What you should do
Where does the word "coefficient" appear in the entries below? Copy each line that holds it.

(Extracted data entries)
┏━━

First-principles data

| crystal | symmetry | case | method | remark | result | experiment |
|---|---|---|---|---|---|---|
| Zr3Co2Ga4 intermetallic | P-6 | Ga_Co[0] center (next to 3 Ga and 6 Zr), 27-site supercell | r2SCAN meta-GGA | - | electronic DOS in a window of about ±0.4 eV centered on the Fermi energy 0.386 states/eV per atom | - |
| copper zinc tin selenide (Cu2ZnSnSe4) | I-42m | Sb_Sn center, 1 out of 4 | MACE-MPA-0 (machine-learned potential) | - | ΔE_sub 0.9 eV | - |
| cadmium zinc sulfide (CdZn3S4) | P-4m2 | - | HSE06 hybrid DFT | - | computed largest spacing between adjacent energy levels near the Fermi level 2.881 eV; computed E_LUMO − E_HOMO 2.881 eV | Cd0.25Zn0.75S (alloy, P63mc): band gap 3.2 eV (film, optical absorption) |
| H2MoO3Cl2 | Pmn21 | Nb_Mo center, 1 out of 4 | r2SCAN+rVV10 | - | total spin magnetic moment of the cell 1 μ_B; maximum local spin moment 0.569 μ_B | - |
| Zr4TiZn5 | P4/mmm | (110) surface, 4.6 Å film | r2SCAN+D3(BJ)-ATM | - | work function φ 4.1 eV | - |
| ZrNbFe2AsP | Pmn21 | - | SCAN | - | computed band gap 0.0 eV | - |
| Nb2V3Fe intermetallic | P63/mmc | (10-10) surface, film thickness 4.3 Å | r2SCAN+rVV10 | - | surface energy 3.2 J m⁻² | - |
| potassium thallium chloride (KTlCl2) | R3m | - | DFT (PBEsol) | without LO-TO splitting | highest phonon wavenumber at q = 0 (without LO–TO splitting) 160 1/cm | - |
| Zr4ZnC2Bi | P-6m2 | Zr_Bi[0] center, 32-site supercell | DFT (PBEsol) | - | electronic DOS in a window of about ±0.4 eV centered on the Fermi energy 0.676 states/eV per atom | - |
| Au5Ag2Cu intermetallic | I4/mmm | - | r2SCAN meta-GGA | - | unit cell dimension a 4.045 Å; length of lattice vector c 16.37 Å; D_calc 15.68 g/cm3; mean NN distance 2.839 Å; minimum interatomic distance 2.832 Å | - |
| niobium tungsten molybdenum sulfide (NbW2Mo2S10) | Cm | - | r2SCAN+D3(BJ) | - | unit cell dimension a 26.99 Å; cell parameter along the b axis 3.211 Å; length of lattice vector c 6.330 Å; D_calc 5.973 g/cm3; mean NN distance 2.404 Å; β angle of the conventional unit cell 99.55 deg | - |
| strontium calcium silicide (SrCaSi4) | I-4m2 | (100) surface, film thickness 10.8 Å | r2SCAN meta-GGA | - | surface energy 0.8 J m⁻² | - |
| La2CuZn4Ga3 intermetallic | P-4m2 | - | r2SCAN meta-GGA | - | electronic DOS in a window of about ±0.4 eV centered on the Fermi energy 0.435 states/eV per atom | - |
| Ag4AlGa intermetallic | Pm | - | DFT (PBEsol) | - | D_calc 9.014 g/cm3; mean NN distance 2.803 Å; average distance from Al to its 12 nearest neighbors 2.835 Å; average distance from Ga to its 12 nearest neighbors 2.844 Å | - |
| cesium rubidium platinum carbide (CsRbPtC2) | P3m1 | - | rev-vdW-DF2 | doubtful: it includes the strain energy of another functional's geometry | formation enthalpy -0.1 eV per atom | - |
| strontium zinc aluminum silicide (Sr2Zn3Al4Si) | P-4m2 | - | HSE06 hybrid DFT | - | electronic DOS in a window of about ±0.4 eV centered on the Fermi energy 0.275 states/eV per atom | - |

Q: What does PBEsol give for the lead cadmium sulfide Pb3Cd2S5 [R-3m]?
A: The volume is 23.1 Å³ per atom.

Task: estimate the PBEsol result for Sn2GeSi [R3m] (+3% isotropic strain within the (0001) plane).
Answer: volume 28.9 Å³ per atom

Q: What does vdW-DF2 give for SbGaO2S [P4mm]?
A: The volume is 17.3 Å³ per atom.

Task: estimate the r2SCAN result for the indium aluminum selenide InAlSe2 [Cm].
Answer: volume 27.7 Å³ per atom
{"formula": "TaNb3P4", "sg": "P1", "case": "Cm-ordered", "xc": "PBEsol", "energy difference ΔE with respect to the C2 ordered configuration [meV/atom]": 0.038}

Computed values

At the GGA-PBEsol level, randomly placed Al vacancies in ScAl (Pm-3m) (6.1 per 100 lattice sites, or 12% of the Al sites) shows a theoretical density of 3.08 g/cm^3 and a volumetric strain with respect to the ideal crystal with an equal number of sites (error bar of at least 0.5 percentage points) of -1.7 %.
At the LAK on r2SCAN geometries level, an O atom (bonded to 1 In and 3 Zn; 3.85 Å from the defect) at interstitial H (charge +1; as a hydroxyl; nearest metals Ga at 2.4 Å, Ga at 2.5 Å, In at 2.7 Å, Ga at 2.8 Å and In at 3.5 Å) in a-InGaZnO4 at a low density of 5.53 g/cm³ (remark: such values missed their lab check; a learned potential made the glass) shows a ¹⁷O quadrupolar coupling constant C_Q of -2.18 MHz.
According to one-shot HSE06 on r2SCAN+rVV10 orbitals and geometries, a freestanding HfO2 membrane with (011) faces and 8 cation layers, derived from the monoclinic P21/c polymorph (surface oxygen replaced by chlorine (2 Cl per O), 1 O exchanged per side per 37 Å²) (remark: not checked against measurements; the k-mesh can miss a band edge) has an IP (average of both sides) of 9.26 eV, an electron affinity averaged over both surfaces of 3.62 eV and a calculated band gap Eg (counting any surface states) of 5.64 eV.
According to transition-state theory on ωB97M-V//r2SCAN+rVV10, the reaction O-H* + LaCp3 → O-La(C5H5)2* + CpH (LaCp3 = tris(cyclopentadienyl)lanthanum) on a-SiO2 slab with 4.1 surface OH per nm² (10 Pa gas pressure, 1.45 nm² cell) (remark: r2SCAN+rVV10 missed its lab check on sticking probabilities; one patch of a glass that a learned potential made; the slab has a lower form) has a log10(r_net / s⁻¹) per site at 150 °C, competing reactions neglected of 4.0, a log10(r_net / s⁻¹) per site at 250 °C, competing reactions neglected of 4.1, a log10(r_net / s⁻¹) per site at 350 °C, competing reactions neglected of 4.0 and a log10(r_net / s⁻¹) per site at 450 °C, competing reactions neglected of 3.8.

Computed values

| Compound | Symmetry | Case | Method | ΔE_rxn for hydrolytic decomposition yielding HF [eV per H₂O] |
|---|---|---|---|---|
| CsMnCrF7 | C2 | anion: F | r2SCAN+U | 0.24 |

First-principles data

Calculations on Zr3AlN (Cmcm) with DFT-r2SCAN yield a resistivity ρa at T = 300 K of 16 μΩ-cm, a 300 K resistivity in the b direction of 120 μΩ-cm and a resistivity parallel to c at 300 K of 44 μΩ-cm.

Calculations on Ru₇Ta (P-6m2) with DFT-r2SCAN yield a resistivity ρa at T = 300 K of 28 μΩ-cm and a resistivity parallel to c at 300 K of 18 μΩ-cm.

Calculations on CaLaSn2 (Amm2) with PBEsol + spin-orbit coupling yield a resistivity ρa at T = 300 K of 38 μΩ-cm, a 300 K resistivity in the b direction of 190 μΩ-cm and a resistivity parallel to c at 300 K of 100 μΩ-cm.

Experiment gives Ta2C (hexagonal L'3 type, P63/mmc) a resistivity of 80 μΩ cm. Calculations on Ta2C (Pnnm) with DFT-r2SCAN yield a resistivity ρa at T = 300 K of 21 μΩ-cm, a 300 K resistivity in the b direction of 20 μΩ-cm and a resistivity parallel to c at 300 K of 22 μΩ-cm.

┗━━
┏━━

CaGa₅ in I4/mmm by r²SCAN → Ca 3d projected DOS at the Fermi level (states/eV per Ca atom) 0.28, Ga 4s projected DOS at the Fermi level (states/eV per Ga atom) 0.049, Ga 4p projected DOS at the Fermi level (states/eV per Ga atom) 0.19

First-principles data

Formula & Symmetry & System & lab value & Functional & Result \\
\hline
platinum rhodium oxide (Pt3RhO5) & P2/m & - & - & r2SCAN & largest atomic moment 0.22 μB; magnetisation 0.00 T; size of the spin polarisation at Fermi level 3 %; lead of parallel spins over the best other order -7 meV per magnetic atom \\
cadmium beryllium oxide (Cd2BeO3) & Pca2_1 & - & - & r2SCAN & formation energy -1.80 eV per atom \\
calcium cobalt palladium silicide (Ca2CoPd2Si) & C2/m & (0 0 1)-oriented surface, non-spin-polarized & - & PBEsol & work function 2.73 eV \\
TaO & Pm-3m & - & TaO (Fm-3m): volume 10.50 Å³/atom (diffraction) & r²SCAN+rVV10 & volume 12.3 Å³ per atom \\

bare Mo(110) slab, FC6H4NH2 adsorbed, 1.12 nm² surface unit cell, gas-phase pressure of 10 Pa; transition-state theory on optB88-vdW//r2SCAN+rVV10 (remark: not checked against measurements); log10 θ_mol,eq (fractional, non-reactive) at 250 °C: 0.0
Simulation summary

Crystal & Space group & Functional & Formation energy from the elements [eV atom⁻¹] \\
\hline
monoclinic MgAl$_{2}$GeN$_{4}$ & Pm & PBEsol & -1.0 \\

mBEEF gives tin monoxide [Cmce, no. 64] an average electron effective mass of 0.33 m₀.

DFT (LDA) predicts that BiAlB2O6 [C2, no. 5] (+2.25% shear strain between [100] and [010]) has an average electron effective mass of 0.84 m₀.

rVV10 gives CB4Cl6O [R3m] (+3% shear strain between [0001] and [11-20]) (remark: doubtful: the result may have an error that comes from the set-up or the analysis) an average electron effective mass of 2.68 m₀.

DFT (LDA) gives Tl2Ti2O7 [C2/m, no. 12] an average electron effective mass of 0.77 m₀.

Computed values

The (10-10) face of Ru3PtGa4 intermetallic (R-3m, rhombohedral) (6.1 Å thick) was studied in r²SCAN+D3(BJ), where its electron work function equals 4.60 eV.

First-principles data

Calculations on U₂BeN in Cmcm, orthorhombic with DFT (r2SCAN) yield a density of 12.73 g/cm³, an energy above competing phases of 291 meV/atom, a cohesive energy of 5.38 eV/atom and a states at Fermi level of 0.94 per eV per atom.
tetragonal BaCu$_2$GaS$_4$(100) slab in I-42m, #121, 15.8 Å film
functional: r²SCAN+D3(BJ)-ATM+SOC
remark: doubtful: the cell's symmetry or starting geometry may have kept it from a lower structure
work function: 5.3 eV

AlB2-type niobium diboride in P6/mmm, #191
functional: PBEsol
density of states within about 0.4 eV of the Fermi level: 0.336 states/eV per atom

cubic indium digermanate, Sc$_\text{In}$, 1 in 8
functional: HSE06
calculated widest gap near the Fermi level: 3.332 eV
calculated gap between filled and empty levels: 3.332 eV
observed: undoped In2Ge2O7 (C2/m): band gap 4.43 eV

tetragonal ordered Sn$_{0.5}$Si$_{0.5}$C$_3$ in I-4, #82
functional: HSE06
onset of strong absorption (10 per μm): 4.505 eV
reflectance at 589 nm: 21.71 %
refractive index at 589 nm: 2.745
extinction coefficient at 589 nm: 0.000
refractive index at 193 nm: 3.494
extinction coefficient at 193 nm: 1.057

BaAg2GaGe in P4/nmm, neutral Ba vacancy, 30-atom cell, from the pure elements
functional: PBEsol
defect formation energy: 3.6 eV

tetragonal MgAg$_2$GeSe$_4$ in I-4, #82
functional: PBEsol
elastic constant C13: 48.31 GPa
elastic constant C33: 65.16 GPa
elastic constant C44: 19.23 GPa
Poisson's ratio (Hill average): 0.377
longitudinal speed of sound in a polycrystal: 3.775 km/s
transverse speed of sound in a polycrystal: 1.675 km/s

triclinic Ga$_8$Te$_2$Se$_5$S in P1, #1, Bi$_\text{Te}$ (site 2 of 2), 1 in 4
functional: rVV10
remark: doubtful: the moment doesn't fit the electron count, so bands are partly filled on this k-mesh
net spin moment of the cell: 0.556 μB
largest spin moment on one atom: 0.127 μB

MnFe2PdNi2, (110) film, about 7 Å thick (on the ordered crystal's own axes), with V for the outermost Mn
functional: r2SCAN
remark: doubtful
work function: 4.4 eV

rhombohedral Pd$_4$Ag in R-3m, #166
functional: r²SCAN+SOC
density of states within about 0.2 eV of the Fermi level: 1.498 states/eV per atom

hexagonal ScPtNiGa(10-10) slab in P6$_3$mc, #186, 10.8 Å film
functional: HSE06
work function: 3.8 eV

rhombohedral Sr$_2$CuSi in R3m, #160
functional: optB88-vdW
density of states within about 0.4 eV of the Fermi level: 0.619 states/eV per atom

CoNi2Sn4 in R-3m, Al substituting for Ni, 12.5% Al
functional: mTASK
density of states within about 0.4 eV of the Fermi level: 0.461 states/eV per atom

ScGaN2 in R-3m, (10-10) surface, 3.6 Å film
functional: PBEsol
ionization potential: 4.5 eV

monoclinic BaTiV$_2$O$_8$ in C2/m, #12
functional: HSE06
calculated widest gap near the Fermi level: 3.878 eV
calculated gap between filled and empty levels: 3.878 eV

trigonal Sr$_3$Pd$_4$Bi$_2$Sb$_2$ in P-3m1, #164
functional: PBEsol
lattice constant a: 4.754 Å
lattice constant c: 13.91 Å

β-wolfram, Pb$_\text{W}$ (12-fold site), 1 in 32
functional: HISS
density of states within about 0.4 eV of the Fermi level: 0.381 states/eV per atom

┗━━

Answer space
extinction coefficient at 589 nm: 0.000
extinction coefficient at 193 nm: 1.057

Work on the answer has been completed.